Tuesday, March 13, 2012

Tighten Your Belts, Please. Austerity Bumps In The Next Few Years.



Atrios links to this story about the economic tragedy that is today's Greece:
It has been a common secret among PE teachers for some time now that they don't expect pupils to do PE any more, because many of them are underfed and get dizzy.

They need to be discreet, as these underprivileged children don't wish to be exposed to their peers. In my previous school, the teachers arranged among themselves to give the school canteen some money, so that the canteen could give the child a snack, without embarrassing the child.
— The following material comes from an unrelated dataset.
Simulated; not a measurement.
{"material": "amorphous Al₆₂La₃₈ oxide", "family": "silicate glasses and oxynitrides", "design": {"base": "Al", "second": "La", "second_percent": 38, "third": null, "third_percent": 0, "fourth": null, "fourth_percent": 0, "nitrogen": 0}, "nominal_atomic_percent": {"Al": 24.8, "La": 15.2, "O": 60.0}, "method": "One cell of this glass, which learned potentials quenched from the melt and DFT then relaxed. One cell's values scatter about the glass's. Springs kept the hot anions from pairing. So fast a quench leaves more disorder than a real glass has, and the composition may really crystallise or unmix. VASP then calculated the cells in r²SCAN+rVV10 at one k-point, without spin. A cell counts as relaxed if no force is over 0.15 eV/Å. A learned potential proposes how the ions follow a strain or a field, and directions in which it slides are pinned. That can leave one cell's modulus a fifth too high. The moduli are Voigt's averages, an upper bound. Neighbours are counted within 1.32 times the cation's usual distance to its three nearest anions, and their means are over the cations. The mean bond length averages each kind of bond's median. The formation energy is from the elements' crystals and molecules, whose runs had their own cutoff and k-meshes, with no correction. The electrons' responses are plain r²SCAN's. The spectrum is of independent electrons on a finer mesh, with the empty bands raised by HSE06's shift. Tauc's line is fitted where α is 30,000 to 200,000 per cm, and no gap is given where it ends well below the cells' lowest transitions. The index is at 633 nm, from ε∞ in a finite field, with that spectrum's dispersion.", "check_against_measurements": {"summary": "Against measurements on dense films and bulk glasses of oxides and oxynitrides, this method's mean error, and its root-mean-square error in a change, were: density 1% low and 5% (45 cases); Young's modulus 18% low and 21% (29 cases); index 1% high and 3% (34 cases); dielectric constant κ 3% low and 37% (76 cases); Tauc gap 13% low and 23% (31 cases, and 1 with no value). Over amorphous materials of all sorts, they were 1% high and 2% for 50 bond lengths, and 1% high and 13% for 53 coordination numbers. No formation energy or thermal conductivity was compared.", "properties": {"density": {"bar": "met", "least_change_taken_as_resolved": "12%"}, "Young's modulus": {"bar": "missed, with an error in a change of 21% (23% among films), against a bar of 11% and 64% for predicting no change", "least_change_taken_as_resolved": "26%"}, "refractive index": {"bar": "missed, with an error in a change of 4.1% among films, against a bar of 3.5% and 19% for predicting no change", "least_change_taken_as_resolved": "7%"}, "dielectric constant κ": {"bar": "missed, with an error in a change of 37% (45% among films), against a bar of 15% and 90% for predicting no change", "least_change_taken_as_resolved": "45%"}, "Tauc gap": {"bar": "missed, with an error in a change of 23%, against a bar of 9% and 39% for predicting no change", "least_change_taken_as_resolved": "26%"}, "mean bond length": {"bar": "missed, with an error in a change of 2.7% among films, against a bar of 2% and 22% for predicting no change", "least_change_taken_as_resolved": "4%"}, "mean coordination number": {"bar": "missed, with an error in a change of 13% (15% among films), against a bar of 10% and 69% for predicting no change", "least_change_taken_as_resolved": "17%"}}}, "atoms_in_the_cell": {"Al": 25, "La": 15, "O": 60}, "density_g_per_cm3": 4.619, "youngs_modulus_gpa": 108.102, "mean_coordination": 5.325, "mean_bond_length_angstrom": 2.139, "formation_energy_ev_per_atom": -3.461, "bulk_modulus_gpa": 83.806, "shear_modulus_gpa": 42.062, "failures": [], "structure_from_the_learned_potential": {"cubic_cell_side_angstrom": 10.985, "positions_angstrom": {"Al": [[5.732, 3.76, 8.045], [3.111, 2.746, 5.465], [4.446, 5.025, 5.304], [2.655, 9.873, 8.925], [10.961, 10.652, 2.117], [8.583, 6.891, 1.298], [4.874, 6.513, 7.6], [6.74, 4.403, 0.031], [5.082, 5.349, 2.071], [8.259, 10.609, 9.051], [2.1, 5.454, 1.83], [5.205, 10.876, 3.436], [7.881, 9.892, 1.9], [8.409, 5.581, 9.099], [7.34, 8.081, 6.878], [2.692, 7.908, 6.452], [10.505, 8.572, 10.679], [10.642, 2.896, 2.354], [2.176, 6.93, 9.469], [8.811, 6.143, 6.251], [10.926, 0.356, 9.982], [0.157, 2.057, 5.052], [6.005, 2.156, 5.43], [8.434, 1.806, 0.302], [3.622, 4.668, 10.13]], "La": [[2.753, 2.375, 2.043], [5.8, 7.848, 4.069], [2.159, 10.624, 4.989], [10.805, 7.7, 3.598], [5.321, 10.785, 7.359], [2.401, 2.139, 8.687], [7.91, 4.32, 3.806], [0.284, 4.238, 10.549], [8.799, 2.631, 7.534], [10.753, 8.529, 7.501], [2.976, 8.679, 1.648], [0.726, 4.933, 6.842], [8.384, 10.768, 5.073], [5.411, 0.774, 0.006], [5.677, 7.942, 10.579]], "O": [[9.765, 4.516, 8.811], [0.851, 4.158, 1.929], [4.825, 7.134, 1.878], [4.647, 1.061, 2.272], [7.386, 6.839, 5.553], [9.402, 2.993, 1.141], [6.345, 9.272, 6.002], [6.989, 4.547, 8.998], [7.634, 2.159, 4.865], [9.448, 9.97, 2.759], [1.728, 6.886, 2.705], [5.442, 5.537, 3.936], [0.417, 7.47, 9.667], [1.408, 8.503, 5.437], [8.716, 4.441, 6.15], [0.092, 10.176, 0.369], [2.777, 4.459, 5.756], [6.76, 10.037, 3.248], [3.189, 9.429, 7.246], [4.879, 9.68, 0.726], [3.502, 4.578, 2.384], [2.888, 8.523, 10.009], [2.861, 3.212, 10.979], [6.685, 4.509, 1.844], [8.18, 0.336, 7.438], [7.55, 8.326, 1.158], [1.862, 2.129, 4.395], [5.099, 5.12, 0.118], [5.374, 4.993, 6.856], [8.88, 8.921, 6.37], [10.415, 6.618, 5.768], [0.586, 1.956, 10.125], [7.729, 0.377, 1.005], [4.013, 9.582, 3.7], [10.18, 3.096, 4.003], [2.307, 5.883, 0.077], [4.386, 3.417, 9.022], [3.744, 0.211, 9.297], [6.596, 10.278, 9.444], [1.779, 4.507, 8.851], [4.728, 3.205, 4.874], [9.431, 9.348, 9.464], [3.213, 1.417, 6.582], [1.005, 10.541, 8.764], [5.384, 0.587, 5.042], [8.069, 5.861, 10.857], [4.1, 6.955, 5.992], [6.209, 2.314, 7.192], [10.168, 7.587, 1.069], [10.791, 0.342, 5.124], [8.589, 6.849, 7.899], [9.198, 0.984, 9.841], [6.061, 7.68, 8.113], [1.228, 9.732, 2.898], [3.892, 6.234, 9.036], [1.795, 7.032, 7.65], [0.427, 1.344, 2.133], [7.021, 2.661, 10.739], [0.155, 2.649, 6.716], [8.803, 6.308, 2.929]]}}, "structure_relaxed_by_dft": {"cubic_cell_side_angstrom": 11.016, "positions_angstrom": {"Al": [[5.766, 3.787, 8.058], [3.147, 2.747, 5.473], [4.482, 5.039, 5.332], [2.652, 9.902, 8.978], [10.987, 10.672, 2.113], [8.617, 6.908, 1.302], [4.888, 6.552, 7.636], [6.749, 4.419, 0.019], [5.088, 5.364, 2.08], [8.294, 10.648, 9.082], [2.1, 5.46, 1.838], [5.217, 10.899, 3.472], [7.895, 9.91, 1.913], [8.425, 5.611, 9.118], [7.375, 8.107, 6.893], [2.696, 7.947, 6.493], [10.525, 8.6, 10.703], [10.692, 2.89, 2.327], [2.167, 6.949, 9.517], [8.81, 6.135, 6.236], [10.971, 0.39, 10.019], [0.18, 2.088, 5.046], [6.05, 2.159, 5.453], [8.439, 1.805, 0.309], [3.626, 4.686, 10.146]], "La": [[2.784, 2.387, 2.041], [5.809, 7.868, 4.085], [2.138, 10.654, 4.998], [10.82, 7.71, 3.623], [5.337, 10.808, 7.388], [2.436, 2.157, 8.712], [7.984, 4.269, 3.754], [0.262, 4.278, 10.564], [8.849, 2.638, 7.524], [10.76, 8.532, 7.537], [2.978, 8.686, 1.674], [0.775, 4.971, 6.872], [8.412, 10.799, 5.082], [5.415, 0.76, 0.019], [5.686, 7.928, 10.635]], "O": [[9.788, 4.547, 8.814], [0.85, 4.166, 1.909], [4.813, 7.144, 1.882], [4.637, 1.031, 2.293], [7.399, 6.883, 5.556], [9.412, 2.992, 1.154], [6.382, 9.315, 6.032], [7.009, 4.565, 9.043], [7.678, 2.131, 4.868], [9.469, 9.997, 2.766], [1.71, 6.887, 2.72], [5.437, 5.562, 3.942], [0.393, 7.46, 9.706], [1.393, 8.536, 5.489], [8.645, 4.435, 6.133], [0.077, 10.216, 0.36], [2.807, 4.46, 5.78], [6.769, 10.059, 3.259], [3.206, 9.451, 7.307], [4.886, 9.685, 0.718], [3.507, 4.586, 2.387], [2.851, 8.55, 10.078], [2.933, 3.182, 11.001], [6.695, 4.543, 1.838], [8.265, 0.336, 7.462], [7.556, 8.329, 1.193], [1.889, 2.139, 4.4], [5.108, 5.149, 0.11], [5.402, 5.036, 6.885], [8.928, 8.929, 6.349], [10.435, 6.576, 5.767], [0.581, 2.002, 10.111], [7.738, 0.371, 1.018], [4.013, 9.611, 3.735], [10.229, 3.104, 3.977], [2.317, 5.883, 0.089], [4.393, 3.465, 9.007], [3.736, 0.221, 9.351], [6.611, 10.363, 9.449], [1.817, 4.559, 8.912], [4.773, 3.22, 4.909], [9.421, 9.344, 9.493], [3.225, 1.417, 6.597], [0.995, 10.564, 8.806], [5.417, 0.594, 5.068], [8.097, 5.89, 10.883], [4.101, 6.985, 6.026], [6.26, 2.334, 7.214], [10.19, 7.636, 1.081], [10.822, 0.376, 5.126], [8.608, 6.856, 7.888], [9.228, 0.976, 9.896], [6.095, 7.707, 8.143], [1.222, 9.754, 2.901], [3.901, 6.281, 9.075], [1.796, 7.073, 7.695], [0.443, 1.335, 2.114], [7.024, 2.666, 10.784], [0.165, 2.707, 6.701], [8.853, 6.3, 2.927]]}}, "run_times": ["melt and quench on the learned potential PET-MAD-S 1.6 (with VASP's single points, to correct its pressure), 6 runs (100 atoms): 4,019 to 7,472 s each on 4 vCPUs (AMD EPYC, Intel Xeon).", "r²SCAN+rVV10 relaxation in VASP, 6 runs (100 atoms): 420 to 933 s each on 16 vCPUs (AMD EPYC, Intel Xeon).", "r²SCAN response to a field in VASP, 4 runs (100 atoms): 1,491 to 2,165 s each on 16 vCPUs (AMD EPYC, Intel Xeon).", "r²SCAN+rVV10 force constants in VASP, 4 runs (100 atoms): 587 to 1,131 s each on 16 vCPUs (AMD EPYC, Intel Xeon).", "r²SCAN+rVV10 elastic constants in VASP, 6 runs (100 atoms): 1,031 to 2,334 s each on 16 vCPUs (AMD EPYC, Intel Xeon).", "HSE06 levels in VASP, 4 runs (100 atoms): 151 to 404 s each on 16 vCPUs (AMD EPYC, Intel Xeon).", "r²SCAN optical spectrum in VASP, 4 runs (100 atoms): 725 to 1,107 s each on 16 vCPUs (AMD EPYC)."]}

However, this was not enough. In many schools today, it is the parents' associations who come together, gather food and discreetly arrange to allocate it to those families of the school who are suffering. In co-operation with the teachers, they know which children in the school are hungry and in need of help. Again, they try to do it as discreetly as possible.

"Many families, suddenly left without work, are in shock and there is nowhere to turn. Social services are collapsing. They are not professional beggars. They are ordinary people like you and me, suddenly left with nothing. I know one area, where schools have specialised in what they gather: 1st primary school gather rice and legumes, 2nd vegetables, 3rd meat and chicken etc.

The nasty aspect of "shared austerity" is that it is never shared equally and whatever sacrifices the wealthy have to make do not amount to hunger.

But even if the sacrifices were shared equally their impact would be catastrophic on those who earlier were just hanging on to some kind of a life by a finger nail or two. It is the frailest among us who suffer the most under these austerity fits, unless the policies are very, very carefully crafted to avoid that very outcome.

When state governments in the United States gut their budgets, the kinds of things to go are the kinds of things which affect the weakest among us. The developmentally handicapped, the mentally ill, the families with multiple health problems, the frail elderly and the poorest children. These are groups who cannot fight back very efficiently and who do not have large enough of a voting bloc to defend them.

In exchange for all this, those state governments offer lower taxes to the firms and tax breaks to the so-called job creators.

This is morally distasteful, given that these groups of the neediest among us never caused the economic recession in Greece or elsewhere. But it is also bad economic policy, in particular when combined with stripping the schools and civil service of jobs that pay enough to live on. Who will be left to buy all those goods and services? Why would the so-called "job creators" create jobs if there are no viable markets for the final products?